> Problem description: Below is a listing; repeat exactly the lines from the one containing "Zr33PdAu11C30 (No. 143)" to the one containing "W2ReGa (P4/nmm) by", both included.

--- START ---

First-principles data

When CuZn2GaTe4 [I-42m] is calculated with full matrix elements in PBEsol, on HSE06's bands (remark: not converged), the μ_n computed using full matrix elements is 2100 cm²/(V s). When I-Cu2WS4 [I-42m] is calculated with full matrix elements in PBEsol, on HSE06's bands, the μ_n computed using full matrix elements is 47 cm²/(V s). When chalcopyrite GaLiTe2 [I-42d] is calculated with full matrix elements in PBEsol, on HSE06's bands, the μ_n computed using full matrix elements is 35 cm²/(V s). When Zn2CdMgS4 [I-42m] is calculated with full matrix elements in PBEsol, on HSE06's bands, the μ_n computed using full matrix elements is 320 cm²/(V s). We ran full matrix elements in PBEsol, on HSE06's bands on cristobalite-type BAsO4 and found that its μ_n computed using full matrix elements is 81 cm²/(V s). We ran full matrix elements in PBEsol, on HSE06's bands on AlNa3As2 [Ibam] and found that its μ_n computed using full matrix elements is 310 cm²/(V s). We ran full matrix elements in PBEsol, on HSE06's bands on sulvanite-type TaCu3Te4 and found that its μ_n computed using full matrix elements is 58 cm²/(V s). We ran full matrix elements in PBEsol, on HSE06's bands on spinel MgSc2Se4 [Fd-3m] and found that its μ_n computed using full matrix elements is 78 cm²/(V s). When Bi2OSe2 [P4/nmm] is calculated with full matrix elements in PBEsol, on HSE06's bands, the μ_n computed using full matrix elements is 430 cm²/(V s). We ran full matrix elements in PBEsol, on HSE06's bands on Sn3BaO4 [P-62c] and found that its μ_n computed using full matrix elements is 47 cm²/(V s). When RbNbO3 [P4mm] is calculated with full matrix elements in PBEsol, on HSE06's bands, the μ_n computed using full matrix elements is 24 cm²/(V s). When c-Si is calculated with full matrix elements in PBEsol, on HSE06's bands, the μ_n computed using full matrix elements is 1500 cm²/(V s). When MgMoN2 [P63/mmc] is calculated with full matrix elements in PBEsol, on HSE06's bands, the μ_n computed using full matrix elements is 170 cm²/(V s) and the μ_p (full-matrix-element calculation) is 600 cm²/(V s). We ran full matrix elements in PBEsol, on HSE06's bands on wurtzite BeO (carriers: electrons) and found that its μ_n computed using full matrix elements is 450 cm²/(V s). When SnZnAsP [I212121] is calculated with full matrix elements in PBEsol, on HSE06's bands, the μ_n computed using full matrix elements is 10000 cm²/(V s). We ran full matrix elements in PBEsol, on HSE06's bands on BeCd3S4 [I-42m] and found that its μ_n computed using full matrix elements is 320 cm²/(V s). We ran full matrix elements in PBEsol, on HSE06's bands on DyK3Sb2O6 [P-3m1] and found that its μ_n computed using full matrix elements is 20 cm²/(V s). We ran full matrix elements in PBEsol, on HSE06's bands on SnSe2 [R-3m] and found that its μ_n computed using full matrix elements is 140 cm²/(V s). We ran full matrix elements in PBEsol, on HSE06's bands on PtS2 [R-3m] (carriers: electrons) and found that its μ_n computed using full matrix elements is 150 cm²/(V s). When Ga2Ag2SeS3 [C2] is calculated with full matrix elements in PBEsol, on HSE06's bands, the μ_n computed using full matrix elements is 600 cm²/(V s) and the μ_p (full-matrix-element calculation) is 55 cm²/(V s). When Al2CuAgTe4 [I-4] is calculated with full matrix elements in PBEsol, on HSE06's bands, the μ_n computed using full matrix elements is 1600 cm²/(V s). We ran full matrix elements in PBEsol, on HSE06's bands on Be2Si2Sb3P [C2] and found that its μ_n computed using full matrix elements is 690 cm²/(V s) and its μ_p (full-matrix-element calculation) is 1600 cm²/(V s). When CsRb2BP2 [C2/c] is calculated with full matrix elements in PBEsol, on HSE06's bands, the μ_n computed using full matrix elements is 35 cm²/(V s). When Al4CON2 [I-42m] is calculated with full matrix elements in PBEsol, on HSE06's bands, the μ_n computed using full matrix elements is 480 cm²/(V s).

a-SiO<sub>2</sub> slab with 4.1 surface OH per nm², reaction [C4H9O3P]H* + HfCl4 → [C4H9O3P]HfCl3* + HCl at a full inhibitor layer of butylphosphonic acid (bound by BuPO3H2 + OH* → PC4H10O3* + H2O; 3.4 per nm²), A = 1.45 nm², P = 10 Pa by transition-state theory on ωB97M-V//r2SCAN+rVV10 (remark: not checked against measurements; a chelated product may be lower; one patch of a glass that a learned potential made; the separated products may be too high; the slab has a lower form; with estimated vibrations) -> activation energy from the local Arrhenius slope for gaseous product desorption at 250 °C 0.44 eV, log10(k<sub>des</sub>/s⁻¹) of the gaseous product at 250 °C 11.1
a-Si<sub>3</sub>N<sub>4</sub> with 4.3 NH<sub>2</sub>/nm² and 4.3 NH/nm², reaction N-H* + SiMe2(C2H4CF3)(NMe2) → N-SiMe2(C2H4CF3)* + HNMe2 (SiMe2(C2H4CF3)(NMe2) = (dimethylamino)dimethyl(3,3,3-trifluoropropyl)silane), A = 1.16 nm², P = 10 Pa by transition-state theory on ωB97M-V//r2SCAN+rVV10 (remark: not checked against measurements; its edge-sharing tetrahedra may be unusually reactive; one patch of a glass that a learned potential made; the slab has a lower form) -> activation energy from the local Arrhenius slope for gaseous product desorption at 250 °C 0.34 eV, log10(k<sub>des</sub>/s⁻¹) of the gaseous product at 250 °C 12.8
a-HfO<sub>2</sub> slab with 6.7 surface OH per nm², reaction Ru(tmm)(CO)3 → Ru(tmm)(CO)2* + CO (Ru(tmm)(CO)3 = tricarbonyl(trimethylenemethane)ruthenium) at a full inhibitor layer of bis(dimethylamino)dimethylsilane (bound by SiMe2(NMe2)2 + H* → SiC4H12N* + C2H7N; 1.7 per nm²), less one molecule per cell,, A = 1.19 nm², P = 10 Pa by transition-state theory on HSE06-D3(BJ)//r2SCAN+rVV10 (remark: not checked against measurements; one patch of a glass that a learned potential made; with estimated vibrations) -> activation energy from the local Arrhenius slope for gaseous product desorption at 250 °C 0.41 eV, log10(k<sub>des</sub>/s⁻¹) of the gaseous product at 250 °C 9.9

First-principles data

ordered Ge0.625Si0.375 (space group #115) / PBEsol / calculated largest energy gap near the Fermi level 0.313 eV / calculated E_LUMO − E_HOMO 0.313 eV
ordered Hg0.75Zn0.25S (space group #215), Sb at the Zn position, 1 in every 4 substituted / HSE06 / calculated largest energy gap near the Fermi level 1.002 eV / calculated E_LUMO − E_HOMO 0.000 eV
Calculated properties

beta-Zn2V2O7 (C2/m) by r2SCANh => mean atomic volume 12.1 A^3/atom [experiment: volume 12.71 Å³/atom (diffraction)]
Lu2S3 (No. 62) by r2SCAN+rVV10 => mean atomic volume 20.1 A^3/atom
Ba2ZrTiS6 (No. 7) by r2SCAN+rVV10 => mean atomic volume 23.5 A^3/atom
LiBa3LuSi2N6 (Cc) by r2SCAN => mean atomic volume 16.7 A^3/atom
KScO2 (No. 166) by r2SCAN => mean atomic volume 13.7 A^3/atom
Zr2V2C3 (No. 12) by r2SCAN => mean atomic volume 12.4 A^3/atom
Th2Sc2SnSiC (No. 12) by r2SCAN => mean atomic volume 22.9 A^3/atom
MgCN2 (R-3m) by HSE06 => mean atomic volume 10.9 A^3/atom
NaHf3N4 (No. 166) by PBEsol => mean atomic volume 12.2 A^3/atom
BaCa7W8O32 (P-4) by r2SCANh => mean atomic volume 13.4 A^3/atom
2H-NbTe2 (No. 194), non-spin-polarized by r2SCAN+rVV10 => mean atomic volume 27.4 A^3/atom [experiment: NbTe2 (C2/m): volume 26.20 Å³/atom (diffraction)]
rock-salt InN (No. 225) by r2SCAN+rVV10 => mean atomic volume 12.5 A^3/atom [experiment: InN (P63mc): volume 15.39 Å³/atom (diffraction)]
Cu9Al (Amm2) by r2SCAN => mean atomic volume 11.7 A^3/atom
CuGeO3 (Pmmn) by r2SCAN+U+rVV10 => mean atomic volume 12.6 A^3/atom [experiment: CuGeO3 (Pmma): volume 11.98 Å³/atom (diffraction)]
Cs2NaY4CuTa8O28 (C2) by HSE06 => mean atomic volume 14.7 A^3/atom
CaCdIn(OH)S3 (No. 156) by HSE06+D3 => mean atomic volume 19.0 A^3/atom
Zr33PdAu11C30 (No. 143) by r2SCAN => mean atomic volume 14.2 A^3/atom
ScHf3C3N (No. 221) by r2SCAN => mean atomic volume 12.2 A^3/atom
Sr2NiIrO6 (Pmn21) by r2SCAN+U => mean atomic volume 12.2 A^3/atom
Sn3V4O16 (P-1) by r2SCAN => mean atomic volume 13.6 A^3/atom
W2ReGa (P4/nmm) by r2SCAN => mean atomic volume 15.1 A^3/atom
LaY2O4 (R-3m) by r2SCAN => mean atomic volume 14.7 A^3/atom
MnNi2CdSn (No. 156) by r2SCAN => mean atomic volume 16.2 A^3/atom
Ca5Pt2ICl (I4/mcm) by r2SCAN => mean atomic volume 28.4 A^3/atom
Bi3ScS6 (Ia-3) by r2SCAN+rVV10 => mean atomic volume 25.9 A^3/atom
BaY3Pt4 (Pmn21) by r2SCAN => mean atomic volume 23.8 A^3/atom
LaTi6N9 (No. 162) by r2SCAN => mean atomic volume 12.3 A^3/atom
BaPbAl4O2(BO3)4 (No. 2) by r2SCAN => mean atomic volume 12.9 A^3/atom
KMg3SbTe2 (No. 194) by r2SCAN => mean atomic volume 33.2 A^3/atom
Cu2CdSi3Se8 (C2) by r2SCAN => mean atomic volume 23.9 A^3/atom
Ca4Cd3ZnHf8O24 (No. 26) by r2SCAN => mean atomic volume 12.5 A^3/atom
Tm2V2O7 (No. 4) by r2SCAN+U => mean atomic volume 11.1 A^3/atom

Computed values

Crystal, Symmetry, System, Functional, Remark, Result, experiment
MoRh2Cu, "I4/mmm, #139", -, PBEsol, doubtful: it relaxed to a cell whose proportions differ from the given one's by over 8%, B_0 271 GPa, -
Ti4Nb2Mo(0 0 1) surface, "P-1, #2", 12.1-Å-thick slab, r²SCAN, -, nearest-neighbor distance averaged over all atoms 2.636 Å; vertical distance between the film's topmost and bottommost nuclei 10.79 Å; minimum atomic pair distance r_min 2.557 Å, -
ZnTe(10-10) surface, "P63mc, #186", 3.7-Å-thick slab, HSE06@PBE, -, E_vac − E_CBM 3.2 eV, ZnTe (F-43m): electron affinity 3.5 eV (approximate value)
WTi2O6(10-10) surface, "P-31m, #162", 12.9-Å-thick slab, HSE06, -, E_vac − E_F 3.1 eV, -
MgNi3, "P-4m2, #115", "neutral nickel vacancy (V_{Ni}) (12-fold site), Mg-rich limit, 24-atom supercell", r²SCAN, -, E_f 1.2 eV, -
Co2Pd2Ni5, "C2/m, #12", -, r²SCAN, -, lowest optical-branch frequency at the BZ center (negative for an imaginary mode) 143.6 cm⁻¹, -
Mg8Pd2Ag4SnSi, C2/m, -, PET-OMAD-S (machine-learned potential), -, transverse sound velocity v_t of the polycrystalline aggregate 1.852 km/s; Θ_D (elastic) 238.8 K, -
InBPAs, Pmm2, "neutral B vacancy, 32-atom cell, from the pure elements", HSE06, doubtful: it includes the strain energy of another functional's geometry, E_f 0.5 eV, -
ordered Mg2Si0.25Sn0.75, "Pm-3m, #221", "indium dopant on a tin site (In_{Sn}), 1 of 6 replaced", r²SCAN, -, a 6.659 Å; average nearest-neighbor distance at the 8-coordinate dopant site 2.875 Å; change in average atomic volume 0.148 %, -
FrYO2(11-20) surface, "P63/mmc, #194", 3.5-Å-thick slab, HISS, -, computed smallest valence-to-conduction band gap at the same k-point 4.231 eV, -
Zr2PdGa(1 1 0) surface, "P4/mmm, #123", 8.5-Å-thick slab, PBEsol, -, average DOS within approximately ±0.2 eV of the Fermi level 1.061 states/eV per atom, -
BaIr, "P63/mmc, #194", "neutral iridium vacancy (V_{Ir}) (site 2 of 2), supercell size: 32 atoms", r2SCAN+SOC, -, average DOS within approximately ±0.4 eV of the Fermi level 1.084 states/eV per atom, -
C40 WSi2, -, "antimony dopant on a silicon site (Sb_{Si}), 1 of 18 replaced", PBEsol, -, computed energy separation between the highest filled and lowest empty states 0.000 eV, -
ZrSiO4, "I41/amd, #141", "silver dopant on a zirconium site (Ag_{Zr}), 1 of 6 replaced", HSE06, doubtful: it includes the strain energy of another functional's geometry, ΔE_sub 16.5 eV, -
Nb2Co3Al, "P63/mmc, #194", -, HSE06, -, average DOS within approximately ±0.4 eV of the Fermi level 0.837 states/eV per atom, -
Mn5Si3-type Y5Si3, -, "cobalt dopant on a silicon site (Co_{Si}), 1 of 12 replaced", PBEsol, -, average DOS within approximately ±0.4 eV of the Fermi level 0.748 states/eV per atom, -
NiCu2(0001) surface, "P-3m1, #164", 12.2-Å-thick slab, PBEsol+DMFT, -, largest paramagnetic-state d-shell local moment at long times 0.220 μ_B; highest instantaneous on-site magnetic moment of the d electrons 0.990 μ_B; QP mass enhancement 1.759, -
GaGeSe, "R-3m, #166", "two-dimensional structure, 1L", LDA, -, cleaving energy 0.2 J/m2, -
Li2O, -, "(311) surface slab, ~14 Å thick, outermost Li replaced by Na", HSE06, -, computed energy gap 2.4 eV, -
rhombohedral BiAlO3, "R3c, #161", "titanium dopant on a bismuth site (Ti_{Bi}), 1 of 8 replaced", r²SCAN, -, net spin magnetization integrated over the cell 1 μ_B; largest single-site spin moment (m_max) 0.765 μ_B, -
CaZnO2(0 0 1) surface, "Pnma, #62", 5.3-Å-thick slab, TM, -, E_vac − E_CBM 3.2 eV, -
In3AsS3(0 1 0) surface, "Cm, #8", 10.1-Å-thick slab, HSE06, -, nearest-neighbor distance averaged over all atoms 2.441 Å; vertical distance between the film's topmost and bottommost nuclei 10.30 Å; minimum atomic pair distance r_min 2.368 Å, -
CaY6Se8, "Fm-3m, #225", -, PBEsol, -, isotropic Poisson ratio (VRH) 0.254, -
In2BP3, "I-4m2, #119", -, MACE-MPA-0 (machine-learned potential), -, lowest optical-branch frequency at the BZ center (negative for an imaginary mode) 54.03 cm⁻¹, -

Computed values

| Crystal | Symmetry | System | Method | Remark | Isotropic ²⁹Si hyperfine coupling a [MHz] | Axial ²⁹Si hyperfine coupling b (A∥ = a + 2b) [MHz] |
|---|---|---|---|---|---|---|
| diamond cubic silicon | Fd-3m | Si_i–Ge_Si pair, charge +1, spin 1/2, about Cs symmetry, nucleus: Si with 6 Si at 2.41 to 2.53 Å, part of the defect and with the most spin | DD-PBE0 on HSE06 geometries | this charge is never the stable one; the isotropic part lacks core polarization | -59.7 | -25.5 |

Ca1 Fe2 O4 Sr1 (No. 123)
functional: r2SCAN+U+rVV10
net magnetic moment μ: 0.00 μB/atom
{"formula": "Ti3NbCo4Ni2Al2", "sg": "Cm", "xc": "GGA-PBEsol", "transverse speed of sound in a polycrystal [km/s]": 2.934, "elastic Debye temperature [K]": 421.3}
{"formula": "Li2CaCl2Br2", "sg": "Cmmm", "xc": "GGA-PBEsol", "transverse speed of sound in a polycrystal [km/s]": 1.790, "elastic Debye temperature [K]": 209.4}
Ti₂NbC (R3̄m, #166) / DFT-r2SCAN / L* value: 74 / CIELAB a*: 2 / CIE 1976 b* coordinate: 1 / chroma in the CIE L*a*b* colour space: 2
Ca₅Al₂Sb₆ (Pbam, #55) / DFT-HSE06 / calculated band-gap energy: 0.6 eV [expt.: optical gap = 0.65 eV (Ca5Ga2As6 type, optical absorption)]
Tl2MnUCl8 (P2/m) / r2SCAN+U+rVV10 / manganese site moment: 4.38 μ_B / uranium site moment: 1.88 μ_B
Mn2CuSb3 (P-4m2) / DFT-r2SCAN / Bader partial charge averaged over Mn sites: 0.59 e / Bader partial charge averaged over Cu sites: -0.13 e / Bader partial charge averaged over Sb sites: -0.35 e
Fe₃Ga (I4/mmm, #139) / DFT-r2SCAN / L* value: 78 / CIELAB a*: 0.00 / CIE 1976 b* coordinate: 2 / chroma in the CIE L*a*b* colour space: 2
KCr₂SnO₈ (P1, #1) / r2SCAN+U / n(Sn 5p) per atom summed over filled states: 0.8 / band center ε_5p − E_VBM of occupied Sn states: -6.16 eV / n(O 2p) per atom summed over filled states: 4.8 / band center ε_2p − E_VBM of occupied O states: -4.10 eV
Ca₅Sn₂ (Cccm, #66) / DFT-r2SCAN / D(EF): 0.17 per eV per atom
HfNb2Zn (P4/mmm) / DFT-r2SCAN / Re εr at 633 nm wavelength: -3.0 / imaginary part of the dielectric function at 633 nm: 26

Computed values

BaZnF4 [No. 36], (100) surface, terminated by BaZnF4 over BaZnF4, from the bulk band edges by r2SCAN meta-GGA => valence band maximum below the vacuum level 6.5 eV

Simulation summary

HfAuIn (P-6m2) was studied in TM (remark: doubtful), where its N(E) within ~0.4 eV of EF equals 0.486 states/eV per atom.
Within WC, the (100) surface of Mg8Bi (I4/mmm) (4.9 Å film) is found to have a work function of 2.86 eV.
the (100) HfTaN surface (P4/nmm, No. 129) (6.5 Å thick film) was studied in r²SCAN, where its average nearest-neighbour interatomic distance equals 2.123 Å, its geometric slab thickness excluding atomic radii equals 5.113 Å and its min. internuclear distance equals 1.990 Å.
Within DFT-LDA, a neutral Sr-on-Ba antisite defect (site 1 of 2) in Ba₂SrPbSe₄ (P2/m, No. 10) (32-atom supercell, referenced to the pure elements) (remark: doubtful: it includes the strain energy of another functional's geometry) is found to have an energy of formation of 0.19 eV.
A neutral Zn vacancy (site 5 of 5) in La₂Zn₇Ga (P-4m2, No. 115) (30-atom supercell, referenced to the pure elements) was studied in OFR2 (remark: doubtful: it includes the strain energy of another functional's geometry), where its energy of formation equals 1.42 eV.
Pb₄Hf₃TiO₁₂ (Pm, No. 6) was studied in GAM, where its relative permittivity εr (electronic contribution, averaged over directions) equals 5.759 and its static refractive index n(0) averaged over directions equals 2.400.
Within SevenNet-l3i5 (machine-learned potential), ZrRuSi (P2₁/m, No. 11) (remark: doubtful: it relaxed to a cell whose proportions differ from the given one's by over 8%) is found to have a volume of 16.4 Å3/atom. Measurements on ZrRuSi (P-62m) find a volume of 15.78 Å³/atom (diffraction).
A Sb-for-Se substitution in Ba₅Bi₂OSe (P4/mmm, No. 123) (1 out of 4) was studied in HSE, where its theoretical maximum gap around the Fermi energy equals 1.190 eV and its theoretical E_LUMO − E_HOMO equals 0.000 eV.
Within r²SCAN+rVV10+SOC, the (11-20) surface of BaMgCu2 (P63/mmc) (9.0 Å film) is found to have a N(E) within ~0.2 eV of EF of 0.553 states/eV per atom.
An atomically thin sheet of Y₂CBr₂ (R-3m, No. 166) (2L) was studied in HSEsol+SOC, where its theoretical energy band gap equals 1.51 eV.
Within optPBE-vdW, MgCoO₃ (R-3, No. 148) is found to have a theoretical energy band gap of 0.00 eV.
A neutral N vacancy in Ti₃AlN₂ (P6₃/mmc, No. 194) (48-atom supercell, referenced to the pure elements) was studied in GGA-PBEsol, where its energy of formation equals 3.82 eV.
Within HISS, Ag2CO3 (P21/m) is found to have a theoretical maximum gap around the Fermi energy of 2.891 eV and a theoretical E_LUMO − E_HOMO of 2.891 eV. In the lab, it shows a band gap of 2.5 eV (monoclinic).
Within DD-RSH-CAM, In₂CrAlO₆ (R3, No. 146) is found to have a largest single-site spin moment (m_max) of 2.658 μ_B.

--- END ---

> Output of the task:
Zr33PdAu11C30 (No. 143) by r2SCAN => mean atomic volume 14.2 A^3/atom
ScHf3C3N (No. 221) by r2SCAN => mean atomic volume 12.2 A^3/atom
Sr2NiIrO6 (Pmn21) by r2SCAN+U => mean atomic volume 12.2 A^3/atom
Sn3V4O16 (P-1) by r2SCAN => mean atomic volume 13.6 A^3/atom
W2ReGa (P4/nmm) by r2SCAN => mean atomic volume 15.1 A^3/atom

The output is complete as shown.